● **The task**
State how many lines below hold the word "about". Give that number and no other text.

● **Data shown**
DFT results

Q: What does HSE give for CdZn3S3Te (space group P3m1)?
A: The computed smallest direct gap is 1.131 eV.

Q: What does LDA give for AgInCl3Br (space group P1)?
A: The lowest optical phonon at the zone centre (negative if imaginary) is 29.17 cm⁻¹.

Task: estimate the GGA-PBEsol result for Zn2GaNO2 (space group Cmc21).
Answer: hole mass (harmonic mean over directions) 0.562 m_e, shear modulus (Hill average) 57.36 GPa, Young's modulus (Hill average) 153.1 GPa, Poisson's ratio (Hill average) 0.335 and longitudinal speed of sound in a polycrystal 6.285 km/s

Task: estimate the HSE result for Ba4CuZn (space group P4/mmm).
Answer: density of states within about 0.2 eV of the Fermi level 1.041 states/eV per atom, shear modulus (Hill average) 9.78 GPa, Young's modulus (Hill average) 23.92 GPa, elastic constant C11 34.35 GPa, elastic constant C12 4.32 GPa and elastic constant C13 5.88 GPa

Task: estimate the PET-OMat-S (machine-learned potential) result for NbIrSi2 (space group Pmc21).
Answer: volume 15 Å³/atom

Q: What does HSE give for InGaB2N4 (space group I-42m) (+0.8% [001] uniaxial strain)?
A: The computed smallest direct gap is 3.230 eV.

Q: What does r²SCAN give for BePb2SSe2 (space group P-3m1)?
A: The density of states within about 0.2 eV of the Fermi level is 0.040 states/eV per atom.

Q: What does r²SCAN give for In2Se (space group R-3m) (same cell size and shape as In2S)?
A: The density of states within about 0.2 eV of the Fermi level is 0.293 states/eV per atom.

Q: What does MACE-MPA-0 (machine-learned potential) give for Gd3ScO (space group Pm-3m) (+2.4% equibiaxial strain in (001)) (remark: not the ground state)?
A: The energy relative to the unstrained cell is 8.880 meV/atom and the mean in-plane stress, positive in tension is 2.391 GPa.

Q: What does PET-OMAD-S (machine-learned potential) give for W2VSi6 (space group Fmmm)?
A: The formation energy is -0.5 eV/atom.

Task: estimate the TASK result for Mg4AlNbO8 (space group F-43m).
Answer: computed band gap 4.5 eV

When InN (F-43m) is measured, the highest zone-centre phonon is 457 cm⁻¹ (film, Raman scattering).
Q: What does GGA-PBEsol give for rock-salt InN (space group Fm-3m) (biaxially strained by -2.4% in the (110) plane, cell otherwise fixed) (remark: without LO-TO splitting)?
A: The highest zone-center phonon is 354 cm-1.

In the lab, TaNi3 (Pmmn) shows a volume of 12.22 Å³/atom (diffraction).
Task: estimate the LAK result for TaNi3 (space group Pm-3m).
Answer: volume 13 Å³/atom

Q: What does LDA give for CaSnTe2 (space group P4/mmm)?
A: The lowest optical phonon at the zone centre (negative if imaginary) is 29.69 cm⁻¹.

Task: estimate the GGA-PBEsol result for Mn2GeTe4 (space group I-42m).
Answer: lowest optical phonon at the zone centre (negative if imaginary) 33.78 cm⁻¹

Q: What does CAM-B3LYP give for chalcopyrite AgTlSe2 (-0.75% equibiaxial strain in (100))?
A: The energy relative to the unstrained cell is 0.485 meV/atom and the mean in-plane stress, positive in tension is -0.344 GPa.

Task: estimate the PBEsol+D3(BJ) result for Ca3W2O9 (space group R-3m).
Answer: volume 12 Å³/atom

Task: estimate the GGA-PBEsol result for MnAgF6 (space group R-3) (remark: doubtful).
Answer: largest spin moment on one atom 2.252 μB

Q: What does HSE give for Mg5Hg2S6Se (space group Imm2)?
A: The density is 3.912 g/cm³, the mean distance to the nearest neighbour is 2.487 Å, the lattice constant a is 4.095 Å, the lattice constant b is 4.099 Å, the lattice constant c is 40.16 Å and the mean distance from the Mg site to its 4 nearest neighbours is 2.472 Å.

Q: What does GGA-PBEsol give for Mg2CdZnTe4 (space group P-4m2) (at 6 GPa)?
A: The mean electronic relative permittivity is 7.096 and the long-wavelength refractive index (mean over directions) is 2.664.

Task: estimate the HISS+SOC result for Sc2HfInC (space group P4/mmm).
Answer: volume 18 Å³/atom

Q: What does LDA give for Mn2CoGe (space group F-43m) (-1% biaxial strain in the (001) plane)?
A: The density of states within about 0.2 eV of the Fermi level is 0.867 states/eV per atom, the mean Fermi velocity is 1.272 10⁵ m/s, the spin polarisation near the Fermi level is 86.53 %, the largest spin moment on one atom is 2.387 μB, the energy relative to the unstrained cell is 1.065 meV/atom and the mean in-plane stress, positive in tension is -1.672 GPa.

Task: estimate the r²SCAN result for KAgO2 (space group C2/c).
Answer: volume 20 Å³/atom

Q: What does optB88-vdW give for Ra2SeF2 (space group I4/mmm)?
A: The computed band gap is 2.6 eV.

● **Exercise response**
4